Suranis wrote: Wed Aug 04, 2021 4:40 am Honestly, my first reaction was - This is bloody scary. And that they were clever by doing this first with a Catholic Priest, as if they had done it with anyone else people would be outraged. But with a Catholic priest, people are so primed to point and attack at this point that they never considered the implications. They just pointed and laughed like idiots. And when it's inevitably done to them they will flop around like idiots, and will suddenly realize they had normalized this by not protesting this at the beginning, and in fact cheered it on.

It does strike me that while people have been caught using dating sites before, This is actually using something outside the dating app data to nail someone, which makes even the nominal privacy features of the dating site completely useless. And it could be done though any site that uses adverts.

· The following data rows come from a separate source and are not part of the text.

Simulation summary

Task: estimate the r2SCAN result for orthorhombic AgCNS (Pnnm) (+1% biaxial strain in the (001) plane).
Answer: average electron effective mass 0.83 m0

Task: estimate the LDA result for Li3SbO4 (I4/mmm).
Answer: average electron effective mass 0.60 m0

Task: estimate the HSE06 result for Sr₃AsClBr₂ (P4/mmm) (+1% biaxial strain in the (001) plane).
Answer: unit-cell parameter a 6.237 Å, cell parameter along the c axis 6.267 Å, density 3.631 g/cm³, average nearest-neighbor distance 3.118 Å, min. Cl–1NN distance 3.118 Å and maximum distance from Cl to its first-shell neighbors 3.118 Å

Task: estimate the vdW-DF-cx result for Ba2SrIrO6 (Fm-3m).
Answer: magnetization M 0.26 μ_B/atom

Task: estimate the AM05 result for half-Heusler ZrPtPb.
Answer: volume 22.2 Å^3/atom

Task: estimate the HSEsol+SOC result for CaZrPb₂O₆ (F4̄3m).
Answer: calculated minimum vertical band gap 3.816 eV and 50th-percentile optical transition energy 7.423 eV

Q: What does AM05 give for W₃Ru₄Ti (I4/mmm)?
A: The DOS within ~0.2 eV of E_F is 0.841 states/eV per atom.

Q: What does N12 give for TiCoIrAg (P4₂22)?
A: The magnetization M is 0.18 μ_B/atom.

I guess there is a background story as to why this priest was singled out, some encounter that turned sour. From the reading of this material I assume that the "hacker" was very resourceful and had some $$$ available. It was pointed out that the story centers on the Grindr site. So my guess is that the "hacker" did buy some ad time at one or several agencies. The ads could be defined in a way that limit the number of other website visitors get to see it also. The ad information returned by the agencies may not be as anonymized as one thinks. The detailed classifications can point to the direction one searches for. If a "hacker" knows the time of interaction of his target at some website he can over time deduct details from the ad views. It is also known that when registering a search profile at a search engine the returned webpages can reveal details not generally intended for general viewing.